Leaving aside USDOL efforts to discourage the use of such plans, employers are sometimes concerned about the employee-relations effects arising from the fluctuating regular rate and from the half-time overtime premium. These characteristics of a proper fluctuating-workweek plan are entirely lawful under the FLSA, but variations on the plan might help strike a better balance between labor costs and employees' reactions.
Variation 1: Adopting A Higher Rate "Floor"
As an illustration, assume that an employee is paid a weekly salary of $750 as her straight-time pay for all of her hours worked in a workweek. For her FLSA overtime hours worked, she will receive overtime premium pay at not less than one-half times the rate determined by dividing her hours worked into that salary.
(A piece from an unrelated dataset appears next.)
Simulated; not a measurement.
{"material": "amorphous SiO₂/largely crystalline HfO₂ with an oxide layer of 75% Po and 25% In", "family": "dipole layers between amorphous silica and largely crystalline hafnia", "design": {"dopant": "Po", "codopant": "In", "share": 25}, "added_cations_1e14_per_cm2": {"In": 1.81, "Po": 5.44}, "method": "Learned potentials made this structure. NEP89 quenched the two films, and PET-MAD relaxed them, and then, with every mass set to 25 u, melted the middle of the stack at 5000 K, held it at 3200 K for 4.5 ps, cooled it to 1400 K in 9 ps and then to 100 K, and relaxed it. r²SCAN at 500 eV (PAW, Γ point, dipole correction) then relaxed it for up to 12 steps, towards 0.12 eV/Å. Atoms tagged 0 stayed where the potentials put them, and those tagged 2 moved as one body. The undoped stacks' and crystalline oxides' values were calculated beforehand in the DFT code, with the same PAW files. A threshold shift is the vacuum step of a blank, which is the same stack with a layer of HfO₂, less this stack's.", "check_against_measurements": "This method missed its check: for six elements, differences between mean shifts were 0.32 V off, where 0.25 was allowed and predicting no change gives 0.44. That supports a large change's direction, and not its size. The other quantities are unchecked. No measured shift was compared for In. No measured shift was compared for Po.", "limits": "There is no silicon channel, gate metal or fixed charge, and the layer was put at the interface by hand. The potentials have no explicit long-range electrostatics. PET-MAD's energies favour large dipoles more than r²SCAN's do, so it probably exaggerates differences between layers. The slab's free faces can set its gap. The melt's height is fixed by an assumed volume for each oxide, which the added thickness mostly repeats.", "note": "This is one small glass. Its step scatters from glass to glass by 0.6 to 1.2 V, depending on the layer, so only the mean of many is a prediction. A state's shares are as the DFT code divides it among the atoms, and another division would give other shares.", "zero_of_the_shifts": "The blank only adds HfO₂ to HfO₂, which should shift nothing, yet its vacuum step lies 0.26 ± 0.05 V from that of the stack with no layer, for an unknown cause. So the zero of these shifts is unsure by about that much, and those from the blank were mostly more negative than the measured ones.", "threshold_shift_of_all_cells_V": {"mean": -0.716, "standard_error": 0.068, "cells": 125, "mean_from_the_stack_with_no_layer": -0.455}, "r2SCAN": {"vacuum_step_hafnia_less_silica_eV": -0.749, "slab_gap_eV": 3.177, "highest_filled_state_shares": {"O": 0.94, "Si": 0.0, "Hf": 0.05, "Po": 0.0, "In": 0.0}, "lowest_empty_state_shares": {"O": 0.48, "Si": 0.02, "Hf": 0.04, "Po": 0.45, "In": 0.02}, "threshold_shift_V": -1.073, "largest_force_left_eV_per_angstrom": 0.115, "dopants": {"In": {"effective_coordination_number": 4.79, "oxygen_bond_angstrom": 2.098, "share_of_its_oxygens_on_Si": 0.2, "share_of_its_oxygens_on_Hf": 0.5}, "Po": {"effective_coordination_number": 4.04, "oxygen_bond_angstrom": 2.112, "share_of_its_oxygens_on_Si": 0.3, "share_of_its_oxygens_on_Hf": 0.5}}, "Si_O_Si_bridges": 42, "oxygens_on_one_Si": 12, "O_O_bonds": 0}, "structure_from_the_learned_potentials": {"cell_angstrom": [10.5, 10.5, 29.0], "elements": "O O Si O O O O O O Si Si Si Si O O Si O Si O O O Si Si O O Si O O Si O O O O Si O Si Si O O Si O O O O O O O O Si O O O Si O O O O Si Si Si Si O Si Si O O O O O Si O O Hf O O Hf O Hf Hf O O O Hf Hf O O Hf O Hf O Hf O O O Hf O Hf O O O O O Hf O O O O O O O O O O O O O O O O Hf O O Hf Hf O O O Hf O O Hf Hf O O O Hf O O Hf Hf O Hf Hf Hf O O Po O O O O Po O Po Po O O O O In O Po O Po In O O", "tags": "11001001010010001110111011101010100111100110100101100101011000010011101021212121212121112222221211111221222211121111211111121122221122221221212211111111111111111111111", "positions_angstrom": [[9.06, 9.772, 14.65], [4.594, 8.462, 9.754], [0.344, 5.976, 6.028], [9.718, 9.804, 5.217], [3.618, 4.852, 10.02], [4.152, 6.838, 7.715], [7.251, 0.693, 5.101], [8.541, 4.105, 11.056], [0.529, 8.757, 7.336], [7.118, 0.023, 11.134], [0.458, 9.596, 8.708], [3.5, 6.407, 6.288], [6.564, 6.631, 12.787], [6.832, 5.11, 6.578], [0.654, 3.058, 7.76], [5.507, 4.121, 6.447], [7.002, 10.381, 9.547], [9.804, 9.038, 11.396], [7.956, 5.668, 8.959], [6.113, 8.684, 7.721], [1.767, 2.396, 10.008], [4.787, 3.849, 9.527], [7.49, 5.169, 10.414], [4.323, 5.068, 5.832], [0.647, 9.963, 11.765], [2.103, 9.651, 11.104], [7.207, 7.616, 13.94], [5.189, 3.599, 7.955], [0.536, 2.088, 9.052], [5.562, 2.706, 5.575], [7.498, 6.406, 11.465], [8.28, 10.356, 7.305], [6.284, 8.822, 19.175], [6.818, 10.139, 7.988], [4.544, 0.043, 5.185], [3.05, 2.019, 10.932], [6.511, 8.06, 15.411], [5.73, 9.866, 11.722], [9.796, 9.053, 9.733], [5.759, 1.071, 5.738], [3.595, 9.379, 7.336], [5.226, 7.313, 12.164], [6.119, 4.374, 10.298], [9.48, 6.137, 6.958], [2.936, 2.746, 12.366], [8.721, 3.647, 7.309], [3.735, 7.748, 5.326], [1.815, 9.212, 9.573], [0.486, 8.895, 5.702], [9.651, 2.077, 9.91], [1.005, 4.91, 11.885], [1.92, 6.02, 6.506], [4.563, 8.34, 8.14], [7.481, 1.602, 11.44], [1.916, 9.595, 5.257], [6.512, 9.678, 15.65], [0.292, 7.362, 5.132], [4.707, 8.622, 11.358], [8.534, 4.414, 16.898], [8.717, 0.44, 5.833], [3.476, 9.358, 5.707], [0.119, 4.393, 5.55], [10.071, 3.192, 6.544], [8.827, 2.498, 11.235], [9.642, 1.796, 5.832], [0.574, 0.648, 8.332], [3.133, 8.625, 11.867], [4.413, 2.373, 10.124], [6.355, 5.133, 13.388], [8.234, 5.179, 7.446], [8.385, 9.742, 11.758], [5.866, 0.78, 7.334], [6.581, 5.94, 22.372], [6.749, 5.798, 20.29], [4.832, 7.054, 22.081], [1.368, 4.588, 16.321], [6.58, 4.567, 23.844], [4.692, 4.276, 19.6], [1.334, 3.276, 23.472], [8.05, 5.344, 18.196], [3.083, 4.568, 23.843], [6.653, 0.524, 20.279], [8.332, 8.527, 23.468], [8.166, 9.812, 19.701], [1.335, 9.782, 21.885], [10.467, 1.115, 16.044], [8.206, 4.101, 19.884], [3.043, 3.237, 19.962], [3.081, 5.94, 22.37], [3.082, 9.817, 23.844], [10.082, 0.694, 22.368], [10.082, 4.57, 23.845], [3.082, 2.126, 23.899], [6.582, 7.376, 23.897], [1.613, 9.698, 19.829], [1.334, 4.531, 21.888], [1.358, 4.21, 19.768], [10.037, 2.973, 19.936], [9.728, 2.589, 12.589], [5.065, 7.369, 15.296], [0.971, 6.075, 14.667], [8.33, 4.532, 21.889], [8.332, 3.276, 23.472], [10.049, 5.608, 20.134], [10.082, 2.128, 23.896], [3.081, 7.376, 23.894], [4.832, 1.805, 22.082], [10.082, 7.379, 23.896], [7.248, 7.343, 16.65], [2.769, 8.218, 16.727], [8.637, 0.201, 17.843], [8.33, 9.781, 21.884], [0.229, 3.572, 14.778], [10.044, 0.223, 20.109], [2.526, 3.061, 15.521], [3.083, 0.512, 20.328], [8.332, 7.056, 22.08], [2.998, 5.776, 20.186], [4.384, 3.571, 17.677], [10.261, 1.698, 18.337], [4.887, 6.158, 18.415], [10.276, 8.099, 16.732], [10.078, 6.784, 18.348], [6.582, 0.691, 22.371], [3.048, 5.783, 16.322], [4.764, 0.639, 17.872], [10.081, 9.82, 23.838], [1.333, 8.527, 23.468], [4.832, 9.778, 21.887], [1.334, 1.808, 22.081], [6.714, 6.983, 18.623], [4.079, 1.961, 16.6], [4.833, 4.529, 21.886], [6.583, 2.126, 23.898], [6.583, 9.818, 23.843], [4.833, 8.524, 23.47], [1.398, 5.615, 18.182], [8.332, 1.807, 22.08], [3.082, 0.691, 22.372], [3.002, 6.962, 18.38], [1.332, 7.056, 22.079], [4.836, 10.238, 19.596], [10.081, 5.942, 22.372], [4.833, 3.275, 23.47], [1.085, 3.156, 17.858], [3.042, 0.445, 11.164], [5.459, 4.654, 15.218], [9.967, 7.72, 12.301], [1.048, 7.932, 19.092], [6.459, 3.278, 19.753], [1.097, 8.887, 14.506], [10.042, 4.669, 13.148], [1.285, 0.298, 18.216], [1.356, 1.713, 14.479], [9.911, 7.797, 14.614], [3.443, 8.703, 19.361], [8.631, 7.909, 19.205], [7.585, 4.36, 15.629], [8.72, 2.986, 17.643], [1.285, 9.667, 16.479], [9.9, 5.277, 16.678], [2.969, 7.221, 14.811], [3.724, 5.346, 13.831], [8.113, 0.536, 15.82], [3.071, 4.798, 11.988], [5.344, 2.59, 15.164], [2.699, 0.582, 15.645]]}, "structure_after_r2SCAN": {"cell_angstrom": [10.5, 10.5, 29.0], "elements": "O O Si O O O O O O Si Si Si Si O O Si O Si O O O Si Si O O Si O O Si O O O O Si O Si Si O O Si O O O O O O O O Si O O O Si O O O O Si Si Si Si O Si Si O O O O O Si O O Hf O O Hf O Hf Hf O O O Hf Hf O O Hf O Hf O Hf O O O Hf O Hf O O O O O Hf O O O O O O O O O O O O O O O O Hf O O Hf Hf O O O Hf O O Hf Hf O O O Hf O O Hf Hf O Hf Hf Hf O O Po O O O O Po O Po Po O O O O In O Po O Po In O O", "tags": "11001001010010001110111011101010100111100110100101100101011000010011101021212121212121112222221211111221222211121111211111121122221122221221212211111111111111111111111", "positions_angstrom": [[9.139, 9.943, 14.487], [4.561, 8.536, 9.74], [0.344, 5.976, 6.028], [9.718, 9.804, 5.217], [3.572, 4.87, 9.931], [4.152, 6.838, 7.715], [7.251, 0.693, 5.101], [8.506, 4.161, 10.993], [0.529, 8.757, 7.336], [7.099, 0.087, 11.119], [0.458, 9.596, 8.708], [3.5, 6.407, 6.288], [6.589, 6.758, 12.672], [6.832, 5.11, 6.578], [0.654, 3.058, 7.76], [5.507, 4.121, 6.447], [6.987, 10.416, 9.539], [9.768, 9.08, 11.338], [7.929, 5.705, 8.924], [6.113, 8.684, 7.721], [1.754, 2.416, 10.0], [4.77, 3.879, 9.505], [7.455, 5.227, 10.372], [4.323, 5.068, 5.832], [0.592, 10.035, 11.711], [2.067, 9.71, 11.105], [7.257, 7.783, 13.761], [5.189, 3.599, 7.955], [0.528, 2.091, 9.045], [5.562, 2.706, 5.575], [7.514, 6.513, 11.353], [8.28, 10.356, 7.305], [6.329, 9.071, 18.941], [6.818, 10.139, 7.988], [4.544, 0.043, 5.185], [3.042, 2.074, 10.919], [6.55, 8.288, 15.202], [5.69, 9.974, 11.711], [9.764, 9.07, 9.688], [5.759, 1.071, 5.738], [3.595, 9.379, 7.336], [5.226, 7.404, 12.078], [6.07, 4.454, 10.293], [9.48, 6.137, 6.958], [2.924, 2.839, 12.334], [8.721, 3.647, 7.309], [3.735, 7.748, 5.326], [1.804, 9.223, 9.588], [0.486, 8.895, 5.702], [9.642, 2.102, 9.897], [1.0, 4.978, 11.729], [1.92, 6.02, 6.506], [4.563, 8.34, 8.14], [7.486, 1.656, 11.43], [1.916, 9.595, 5.257], [6.584, 9.909, 15.406], [0.292, 7.362, 5.132], [4.685, 8.725, 11.331], [8.58, 4.647, 16.695], [8.717, 0.44, 5.833], [3.476, 9.358, 5.707], [0.119, 4.393, 5.55], [10.071, 3.192, 6.544], [8.822, 2.567, 11.21], [9.642, 1.796, 5.832], [0.574, 0.648, 8.332], [3.116, 8.696, 11.868], [4.415, 2.409, 10.129], [6.374, 5.276, 13.271], [8.234, 5.179, 7.446], [8.349, 9.765, 11.717], [5.866, 0.78, 7.334], [6.622, 6.203, 22.135], [6.768, 6.038, 20.05], [4.873, 7.316, 21.844], [1.418, 4.811, 16.125], [6.621, 4.83, 23.607], [4.772, 4.547, 19.37], [1.374, 3.539, 23.235], [8.09, 5.565, 17.986], [3.124, 4.83, 23.606], [6.699, 0.776, 20.036], [8.373, 8.789, 23.231], [8.203, 10.054, 19.485], [1.376, 10.044, 21.648], [10.53, 1.319, 15.824], [8.256, 4.335, 19.678], [3.118, 3.51, 19.692], [3.122, 6.203, 22.132], [3.122, 10.08, 23.607], [10.123, 0.956, 22.131], [10.123, 4.832, 23.608], [3.123, 2.389, 23.662], [6.623, 7.639, 23.66], [1.663, 9.953, 19.607], [1.374, 4.794, 21.651], [1.413, 4.452, 19.554], [10.084, 3.222, 19.712], [9.73, 2.721, 12.549], [5.093, 7.631, 15.075], [0.989, 6.246, 14.447], [8.371, 4.794, 21.652], [8.373, 3.539, 23.234], [10.088, 5.856, 19.914], [10.123, 2.391, 23.659], [3.122, 7.639, 23.657], [4.873, 2.068, 21.844], [10.123, 7.642, 23.659], [7.301, 7.57, 16.431], [2.824, 8.448, 16.508], [8.68, 0.421, 17.603], [8.371, 10.044, 21.647], [0.272, 3.766, 14.621], [10.083, 0.489, 19.865], [2.567, 3.277, 15.336], [3.127, 0.771, 20.081], [8.372, 7.319, 21.843], [3.053, 6.033, 19.954], [4.513, 3.814, 17.4], [10.306, 1.931, 18.121], [4.94, 6.413, 18.163], [10.356, 8.334, 16.563], [10.135, 7.026, 18.17], [6.622, 0.953, 22.134], [3.095, 6.002, 16.144], [4.825, 0.856, 17.632], [10.122, 10.082, 23.6], [1.374, 8.789, 23.231], [4.872, 10.041, 21.65], [1.374, 2.071, 21.844], [6.767, 7.236, 18.401], [4.13, 2.173, 16.38], [4.874, 4.792, 21.649], [6.624, 2.389, 23.66], [6.624, 10.08, 23.606], [4.873, 8.787, 23.233], [1.436, 5.853, 17.971], [8.373, 2.07, 21.843], [3.122, 0.954, 22.135], [3.047, 7.212, 18.186], [1.372, 7.319, 21.842], [4.884, 10.485, 19.38], [10.122, 6.204, 22.135], [4.874, 3.538, 23.233], [1.136, 3.385, 17.649], [3.004, 0.504, 11.192], [5.471, 4.832, 15.095], [9.978, 7.756, 12.216], [1.102, 8.166, 18.908], [6.512, 3.521, 19.522], [1.161, 9.034, 14.308], [10.067, 4.821, 13.014], [1.34, 0.538, 17.984], [1.402, 1.919, 14.298], [9.977, 7.967, 14.496], [3.488, 8.957, 19.135], [8.67, 8.15, 18.985], [7.592, 4.587, 15.459], [8.786, 3.196, 17.384], [1.353, 9.902, 16.261], [9.936, 5.519, 16.457], [3.028, 7.419, 14.637], [3.747, 5.495, 13.703], [8.186, 0.731, 15.609], [3.06, 4.899, 11.906], [5.388, 2.794, 14.941], [2.768, 0.788, 15.388]]}, "run_times": ["melt and quench of 2 cells with the learned potential PET-MAD, 64 runs (167 atoms): 2,156 to 4,934 s each on 4 vCPUs (AMD EPYC, Intel Xeon).", "r²SCAN relaxation, 125 runs (167 atoms): 555 to 2,486 s each on 16 vCPUs (AMD EPYC, Intel Xeon).", "HSE06 single point, 4 runs (167 atoms): 668 to 1,699 s each on 16 vCPUs (AMD EPYC, Intel Xeon)."]}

However, the employer's pay plan also provides that this regular hourly rate will never be less than $15 per hour. Once her rate drops to this level, her half-time premium rate for her overtime hours worked will be a constant ($15 ÷ 2) = $7.50 per hour, even if her FLSA regular rate is lower.
If she works 60 hours in a workweek, for instance, her actual FLSA half-time premium rate would be [($750 ÷ 60 Hrs.) × 0.5] = $6.25 per hour, leading to overtime premium pay of ($6.25 × 20 OT Hrs.) = $125. But instead, her pay plan calls for her to receive overtime premium of ($7.50 × 20 OT Hrs.) = $150.
Variation 2: Increasing The Multiplier
For a different approach, assume that an employee is paid a weekly salary of $750 as his straight-time pay for all of his hours worked in a workweek. For his FLSA overtime hours worked up to 50 in a workweek, he will receive overtime premium at one-half times the regular rate determined by dividing his hours worked into that salary.
However, if he works more than 50 hours in a workweek, his pay plan calls for him to be paid for the hours worked over 50 at a multiple of 1.5 times (rather than only 0.5 times) the regular rate determined by dividing his hours worked into that salary. If he works 60 hours in a workweek, for example, his overtime premium would be:
[($750 ÷ 60 Hrs.) × 0.5 × 10 OT Hrs.)] = $62.50
[($750 ÷ 60 Hrs.) × 1.5 × 10 OT Hrs.)] = $187.50
($62.50 + $187.50) = $250,
rather than just [($750 ÷ 60 Hrs.) × 0.5 × 20 OT Hrs.)] = $125.
His FLSA regular rate continues to decline as his overtime hours worked increase, but, for hours worked over 50 in a workweek, he is being paid at a higher multiple than the FLSA requires.
The Bottom Line
Each of these approaches is consistent with USDOL's interpretations that:
- The payment of "overtime premiums" is not incompatible with the "fixed salary" contemplated under the fluctuating-workweek method, and
- Requiring that "not less than" the prescribed half-time premium be paid for overtime hours worked "does not prohibit paying more."
These alternatives are not mutually-exclusive. Moreover, there are others that an employer might consider.
The details of how such pay plans are established and administered will of course be important. And, as always, the applicable laws of other jurisdictions (some of which might not permit fluctuating-workweek plans) must also be taken into account.